===== PROVIDED TEXT
United States District Court, N.D. Illinois, Eastern Division

September 24, 2014

TEDDY O'BRIAN'S, INC., Defendant.


RONALD A. GUZMAN, District Judge.

Plaintiff sues defendant for trademark infringement and unfair competition. Defendant countersues plaintiff for, among other things, a declaration of trademark invalidity (Count I), cancellation of trademarks (Counts III and IV), fraudulent procurement of trademark registration (Count V), violation of the Sherman and Clayton Acts (Count VI), abuse of process (Count VII) and fraud (Count VIII). The case is before the Court on plaintiff's motion pursuant to Federal Rule of Civil Procedure ("Rule") 12(b)(6) to dismiss these counterclaims. For the reasons set forth below, the Court grants in part and denies in part the motion.
==========
▸ **TASK ITEM**
According to the court opinion on the trademark dispute, under which rule does the plaintiff move to dismiss the counterclaims?
===== DATA LISTING
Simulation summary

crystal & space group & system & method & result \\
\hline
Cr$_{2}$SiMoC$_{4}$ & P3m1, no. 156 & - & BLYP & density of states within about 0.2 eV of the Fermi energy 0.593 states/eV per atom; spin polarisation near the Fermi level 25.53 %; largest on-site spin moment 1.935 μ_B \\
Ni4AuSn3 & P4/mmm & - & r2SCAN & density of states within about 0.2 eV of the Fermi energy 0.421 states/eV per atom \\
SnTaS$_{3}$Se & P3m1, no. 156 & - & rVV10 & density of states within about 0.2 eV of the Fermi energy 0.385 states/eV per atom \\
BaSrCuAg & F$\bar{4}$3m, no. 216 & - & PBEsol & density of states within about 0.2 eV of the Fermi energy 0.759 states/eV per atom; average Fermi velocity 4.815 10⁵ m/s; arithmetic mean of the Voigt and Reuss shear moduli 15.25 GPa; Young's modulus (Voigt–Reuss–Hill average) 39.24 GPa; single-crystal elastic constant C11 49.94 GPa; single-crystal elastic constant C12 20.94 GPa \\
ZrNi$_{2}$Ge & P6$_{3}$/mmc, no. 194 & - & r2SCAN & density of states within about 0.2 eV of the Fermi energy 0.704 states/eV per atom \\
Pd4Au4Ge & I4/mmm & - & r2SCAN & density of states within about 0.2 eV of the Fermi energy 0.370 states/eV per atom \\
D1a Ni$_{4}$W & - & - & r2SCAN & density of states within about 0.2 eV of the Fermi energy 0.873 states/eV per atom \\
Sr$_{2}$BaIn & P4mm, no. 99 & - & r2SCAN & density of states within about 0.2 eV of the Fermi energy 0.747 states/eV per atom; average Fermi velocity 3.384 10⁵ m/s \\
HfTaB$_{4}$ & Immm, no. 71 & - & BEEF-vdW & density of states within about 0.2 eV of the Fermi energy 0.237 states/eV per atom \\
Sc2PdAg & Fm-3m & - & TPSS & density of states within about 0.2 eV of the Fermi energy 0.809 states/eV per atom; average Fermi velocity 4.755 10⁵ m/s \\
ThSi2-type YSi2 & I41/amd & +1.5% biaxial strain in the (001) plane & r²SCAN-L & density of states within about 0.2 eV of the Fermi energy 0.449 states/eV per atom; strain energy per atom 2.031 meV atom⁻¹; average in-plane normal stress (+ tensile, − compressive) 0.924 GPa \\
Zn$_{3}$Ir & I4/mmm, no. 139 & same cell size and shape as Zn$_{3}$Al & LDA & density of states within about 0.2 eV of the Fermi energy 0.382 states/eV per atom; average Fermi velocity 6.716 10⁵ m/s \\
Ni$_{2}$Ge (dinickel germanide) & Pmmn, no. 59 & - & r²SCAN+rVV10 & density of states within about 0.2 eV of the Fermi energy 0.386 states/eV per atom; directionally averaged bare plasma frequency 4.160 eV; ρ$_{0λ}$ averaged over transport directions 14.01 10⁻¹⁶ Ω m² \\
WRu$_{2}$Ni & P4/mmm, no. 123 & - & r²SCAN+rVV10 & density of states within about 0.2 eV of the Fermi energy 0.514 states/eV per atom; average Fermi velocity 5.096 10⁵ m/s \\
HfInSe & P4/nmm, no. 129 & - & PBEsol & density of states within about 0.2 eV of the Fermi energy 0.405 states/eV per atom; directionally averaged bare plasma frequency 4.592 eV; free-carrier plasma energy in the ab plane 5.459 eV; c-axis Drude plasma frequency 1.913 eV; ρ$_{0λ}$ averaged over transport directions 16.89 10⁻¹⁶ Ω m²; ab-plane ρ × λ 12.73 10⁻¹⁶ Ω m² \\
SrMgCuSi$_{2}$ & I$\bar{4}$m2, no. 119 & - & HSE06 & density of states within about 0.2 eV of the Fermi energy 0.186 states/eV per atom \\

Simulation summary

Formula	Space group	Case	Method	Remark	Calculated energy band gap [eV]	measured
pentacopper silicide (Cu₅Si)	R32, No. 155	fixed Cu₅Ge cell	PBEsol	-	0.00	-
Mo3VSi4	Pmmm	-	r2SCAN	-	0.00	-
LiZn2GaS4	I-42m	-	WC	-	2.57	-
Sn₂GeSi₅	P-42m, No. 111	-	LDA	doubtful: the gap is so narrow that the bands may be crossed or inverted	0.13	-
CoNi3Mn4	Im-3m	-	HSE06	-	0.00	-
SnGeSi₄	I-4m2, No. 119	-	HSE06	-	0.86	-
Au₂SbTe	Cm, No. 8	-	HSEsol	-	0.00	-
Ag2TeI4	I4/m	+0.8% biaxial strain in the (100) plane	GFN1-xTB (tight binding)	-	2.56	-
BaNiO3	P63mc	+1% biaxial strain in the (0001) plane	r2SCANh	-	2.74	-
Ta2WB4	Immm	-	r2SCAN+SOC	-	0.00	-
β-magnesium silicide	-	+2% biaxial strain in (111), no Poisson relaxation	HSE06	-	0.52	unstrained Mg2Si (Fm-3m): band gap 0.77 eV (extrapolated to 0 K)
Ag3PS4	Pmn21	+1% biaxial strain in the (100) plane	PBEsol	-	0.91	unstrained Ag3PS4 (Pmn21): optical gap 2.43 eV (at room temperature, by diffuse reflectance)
==========
▸ **PROBLEM SOLUTION**
Federal Rule of Civil Procedure 12(b)(6)